PASSAGE -

24 May 2016

Seaborn is a wonderful python package for creating statistical plots like those found in R. Although the documentation and API does not expose much, the modules are built on top of matplotlib, a versatile plotting library. Matplotlib has an incredible amount of customization, if you’re willing to dig far enough. My goal with this post is simply to document the customizations I have encountered. The changes are made on the ‘iris’ demo.

Empty Axes

Using seaborn with the default ubuntu matplotlib package (python-matplotlib) will result in plots with empty axes:

empty axes example

To resolve this, matplotlib must be updated past version 1.3:

$ sudo apt-get install libfreetype6-dev
$ sudo pip install --upgrade matplotlib

Custom Data Labels

Seaborn will take the keys from the dataframe as the x and y axes labels, and assign labels only if the subplots are around the left and bottom sides of the grid. Replacing them means dipping down to the axes level:

import seaborn as sns; sns.set(style="ticks", color_codes=True)
iris = sns.load_dataset("iris")
g = sns.pairplot(iris, hue='species')
replacements = {'sepal_length': r'$\alpha$', 'sepal_width': 'sepal',
                'petal_length': r'$\beta$', 'petal_width': 'petal',
                'versicolor': 'bloop'}

for i in range(4):
    for j in range(4):
        xlabel = g.axes[i][j].get_xlabel()
        ylabel = g.axes[i][j].get_ylabel()
        if xlabel in replacements.keys():
            g.axes[i][j].set_xlabel(replacements[xlabel])

TASK DESCRIPTION -
The seaborn post defines a dictionary called "replacements". List every key in it, along with the value each one is given.

DATASET CONTENT -
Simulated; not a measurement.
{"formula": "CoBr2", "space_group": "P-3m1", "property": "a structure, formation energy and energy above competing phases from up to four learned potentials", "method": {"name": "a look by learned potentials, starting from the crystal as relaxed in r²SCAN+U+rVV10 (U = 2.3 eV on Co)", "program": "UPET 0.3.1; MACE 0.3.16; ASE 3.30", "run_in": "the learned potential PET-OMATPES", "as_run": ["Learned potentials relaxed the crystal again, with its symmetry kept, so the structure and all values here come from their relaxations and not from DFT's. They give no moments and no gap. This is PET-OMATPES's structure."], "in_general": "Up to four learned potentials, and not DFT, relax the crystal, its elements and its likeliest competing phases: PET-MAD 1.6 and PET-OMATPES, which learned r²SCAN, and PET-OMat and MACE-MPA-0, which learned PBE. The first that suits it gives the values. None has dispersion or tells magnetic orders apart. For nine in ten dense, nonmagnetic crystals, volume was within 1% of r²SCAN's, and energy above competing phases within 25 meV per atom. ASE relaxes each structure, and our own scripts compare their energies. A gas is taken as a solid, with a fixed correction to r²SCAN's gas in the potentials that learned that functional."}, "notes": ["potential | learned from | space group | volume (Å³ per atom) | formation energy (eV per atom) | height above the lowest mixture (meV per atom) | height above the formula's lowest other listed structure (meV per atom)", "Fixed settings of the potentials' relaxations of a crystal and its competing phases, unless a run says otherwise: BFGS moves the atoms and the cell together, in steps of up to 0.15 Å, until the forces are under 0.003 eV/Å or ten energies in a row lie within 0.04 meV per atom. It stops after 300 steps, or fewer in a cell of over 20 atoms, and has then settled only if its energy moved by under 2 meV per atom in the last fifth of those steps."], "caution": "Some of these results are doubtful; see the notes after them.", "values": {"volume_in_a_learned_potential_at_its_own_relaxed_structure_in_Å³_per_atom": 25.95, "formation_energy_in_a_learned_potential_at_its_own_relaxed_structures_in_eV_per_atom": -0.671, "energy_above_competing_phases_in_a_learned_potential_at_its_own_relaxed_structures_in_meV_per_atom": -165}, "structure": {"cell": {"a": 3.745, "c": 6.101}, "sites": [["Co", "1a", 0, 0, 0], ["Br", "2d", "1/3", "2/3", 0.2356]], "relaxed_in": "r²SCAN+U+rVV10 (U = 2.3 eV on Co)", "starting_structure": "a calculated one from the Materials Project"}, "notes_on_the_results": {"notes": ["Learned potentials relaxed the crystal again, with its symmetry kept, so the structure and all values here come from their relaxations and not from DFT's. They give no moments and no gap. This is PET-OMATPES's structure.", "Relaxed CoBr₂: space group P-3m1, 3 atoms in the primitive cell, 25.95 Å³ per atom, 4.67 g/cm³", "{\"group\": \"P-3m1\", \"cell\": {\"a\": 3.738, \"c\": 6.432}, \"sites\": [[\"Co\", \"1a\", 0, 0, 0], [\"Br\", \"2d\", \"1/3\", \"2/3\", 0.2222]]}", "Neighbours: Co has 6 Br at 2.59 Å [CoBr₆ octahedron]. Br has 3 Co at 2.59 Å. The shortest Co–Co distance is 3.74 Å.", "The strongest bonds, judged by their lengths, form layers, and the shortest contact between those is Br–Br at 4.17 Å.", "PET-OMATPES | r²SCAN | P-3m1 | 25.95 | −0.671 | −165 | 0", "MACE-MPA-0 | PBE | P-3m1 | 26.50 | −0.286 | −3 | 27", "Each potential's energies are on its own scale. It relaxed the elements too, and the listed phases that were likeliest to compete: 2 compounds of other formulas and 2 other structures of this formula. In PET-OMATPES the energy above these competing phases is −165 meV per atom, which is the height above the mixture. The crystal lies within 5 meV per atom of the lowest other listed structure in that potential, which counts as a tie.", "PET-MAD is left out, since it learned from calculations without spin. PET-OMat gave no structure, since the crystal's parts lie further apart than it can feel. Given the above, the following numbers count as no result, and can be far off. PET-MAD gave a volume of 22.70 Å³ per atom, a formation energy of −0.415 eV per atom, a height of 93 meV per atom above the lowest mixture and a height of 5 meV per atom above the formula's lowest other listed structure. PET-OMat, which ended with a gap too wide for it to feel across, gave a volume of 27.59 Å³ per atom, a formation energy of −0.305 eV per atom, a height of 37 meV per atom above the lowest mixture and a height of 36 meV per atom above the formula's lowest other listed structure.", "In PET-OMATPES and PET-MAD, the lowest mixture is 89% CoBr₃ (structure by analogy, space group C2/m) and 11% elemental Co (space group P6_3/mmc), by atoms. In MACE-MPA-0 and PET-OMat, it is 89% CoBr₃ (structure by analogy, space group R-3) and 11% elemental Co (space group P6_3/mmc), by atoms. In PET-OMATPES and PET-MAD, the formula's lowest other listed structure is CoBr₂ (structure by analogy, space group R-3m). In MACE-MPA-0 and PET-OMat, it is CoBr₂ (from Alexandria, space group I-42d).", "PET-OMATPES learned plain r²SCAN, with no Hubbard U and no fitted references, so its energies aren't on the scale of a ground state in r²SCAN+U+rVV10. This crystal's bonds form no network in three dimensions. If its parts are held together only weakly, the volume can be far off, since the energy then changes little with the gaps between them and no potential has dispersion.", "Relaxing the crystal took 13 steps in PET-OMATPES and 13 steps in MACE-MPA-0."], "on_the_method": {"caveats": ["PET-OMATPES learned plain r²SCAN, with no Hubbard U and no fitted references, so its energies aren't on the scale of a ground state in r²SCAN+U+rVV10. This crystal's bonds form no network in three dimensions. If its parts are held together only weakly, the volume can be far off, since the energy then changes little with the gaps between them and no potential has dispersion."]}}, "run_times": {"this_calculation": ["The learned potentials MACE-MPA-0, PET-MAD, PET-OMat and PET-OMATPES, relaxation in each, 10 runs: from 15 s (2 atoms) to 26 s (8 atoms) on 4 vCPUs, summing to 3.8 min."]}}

ANSWER TO THIS EXERCISE -
- 'sepal_length': r'$\alpha$'
- 'sepal_width': 'sepal'
- 'petal_length': r'$\beta$'
- 'petal_width': 'petal'
- 'versicolor': 'bloop'